Singapore GDP shrinking 8% may be probable - LKY

By Kevin Lim and Neil Chatterjee
5 March 2009

SINGAPORE - Singapore’s top wealth fund GIC is looking at investing in property and private equity, after rushing into global banks “too early” and seeing its multi-billion dollar portfolio slide 25 per cent from its peak.

Lee Kuan Yew, chairman of GIC, one of the world’s top wealth funds, told Reuters on Wednesday he saw the healthcare sector as being resilient to the downturn, but he said the financial sector would recover.

“We’ll most probably stay with the financials,” Lee said in an interview. “Eventually, it must recover. It is the circulation system of the world.”

Prime minister of Singapore from 1959 to 1990, Lee said GIC can weather the storm for 10 years if necessary but the city-state’s economy could shrink 8 per cent this year as demand for its exports slides.

Lee said GIC bought “too early” into global banks such as Citigroup and UBS, which were both hammered by the financial meltdown that quickened in the second half of 2008.

“How could we have known this was the extent of the damage? You look at all the big-name banks that have gone down, misjudged the situation, ruined their careers,” he said.

“When the market fell, we went into UBS and Citi. But we went in too early. That is part of the ride.”

GIC last week converted its $6.88 billion worth of Citigroup preference shares into common stock at a price of S$3.25 a share to shore up the embattled U.S. lender, realising in the process a loss of around half its investment.

Analysts estimated that the value of the fund was around $300 billion a year ago, although GIC has only said it manages well over $100 billion.

“A 25 per cent decline would probably suggest an out-performance against the global markets,” said Song Seng Wun, economist at Malaysian bank CIMB in Singapore.

The MSCI World Index reached a peak in November 2007 and has fallen almost 60 per cent since then. GIC will have been shielded by its high bond and cash holdings.

Singapore’s other wealth fund, Temasek, also piled into Western banks such as Merrill Lynch, now part of Bank of America. Its portfolio shrank 31 per cent - or by S$58 billion - in the eight months to end-November.

Sharp economic contraction

Lee said a contraction of 8 per cent in Singapore’s gross domestic product this year was a possibility and now becoming a probability due to weak exports to its key Western markets. And a further 30-40 per cent drop in exports in the second quarter would mean the economy might shrink 10 per cent this year, he said.

“We have to depend on world markets ... there’s no running away from it, they must recover before we bounce back. But when they do recover, we will bounce back faster than anybody else,” Lee said.

Singapore tapped its reserves, which include GIC’s funds, for the first time in January to help fund a $20.5 billion budget stimulus package to shield the economy by helping companies, saving jobs and bringing forward infrastructure projects.

“We saved for the rainy days and the rains have come,” 85-year-old Lee said.

----

# [DIRECTIONS]
According to the article on Singapore's economy and GIC, by what percentage did Temasek's portfolio shrink in the eight months to end-November?

# [SUPPLIED ENTRIES]
----

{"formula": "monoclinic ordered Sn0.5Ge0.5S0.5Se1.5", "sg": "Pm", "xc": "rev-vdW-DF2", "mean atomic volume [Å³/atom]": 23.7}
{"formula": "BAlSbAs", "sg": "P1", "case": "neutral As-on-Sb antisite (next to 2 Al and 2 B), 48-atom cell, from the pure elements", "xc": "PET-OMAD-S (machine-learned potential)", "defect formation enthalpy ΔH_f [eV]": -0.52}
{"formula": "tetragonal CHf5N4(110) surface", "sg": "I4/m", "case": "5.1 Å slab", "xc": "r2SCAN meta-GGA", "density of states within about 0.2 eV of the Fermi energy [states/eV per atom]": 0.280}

----

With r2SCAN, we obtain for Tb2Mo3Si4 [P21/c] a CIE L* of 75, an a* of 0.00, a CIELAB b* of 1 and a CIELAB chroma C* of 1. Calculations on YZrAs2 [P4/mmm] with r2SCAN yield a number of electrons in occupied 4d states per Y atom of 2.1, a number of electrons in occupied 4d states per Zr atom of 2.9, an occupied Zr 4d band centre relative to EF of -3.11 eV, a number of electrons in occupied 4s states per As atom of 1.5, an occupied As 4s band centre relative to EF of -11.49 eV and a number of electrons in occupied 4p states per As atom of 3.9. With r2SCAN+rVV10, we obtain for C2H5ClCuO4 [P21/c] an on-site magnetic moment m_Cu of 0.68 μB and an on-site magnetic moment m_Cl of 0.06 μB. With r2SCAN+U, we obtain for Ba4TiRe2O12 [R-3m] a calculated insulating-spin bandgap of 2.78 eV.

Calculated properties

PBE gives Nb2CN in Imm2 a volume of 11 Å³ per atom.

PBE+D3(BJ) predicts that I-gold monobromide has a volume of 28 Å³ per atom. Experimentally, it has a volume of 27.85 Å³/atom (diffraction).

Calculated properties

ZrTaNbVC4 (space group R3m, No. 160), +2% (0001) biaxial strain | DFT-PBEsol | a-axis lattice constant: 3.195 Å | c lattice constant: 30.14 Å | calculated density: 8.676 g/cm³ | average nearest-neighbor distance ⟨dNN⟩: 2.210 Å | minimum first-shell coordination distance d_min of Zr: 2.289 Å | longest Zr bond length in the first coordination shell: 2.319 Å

----

# [REPLY]
31 per cent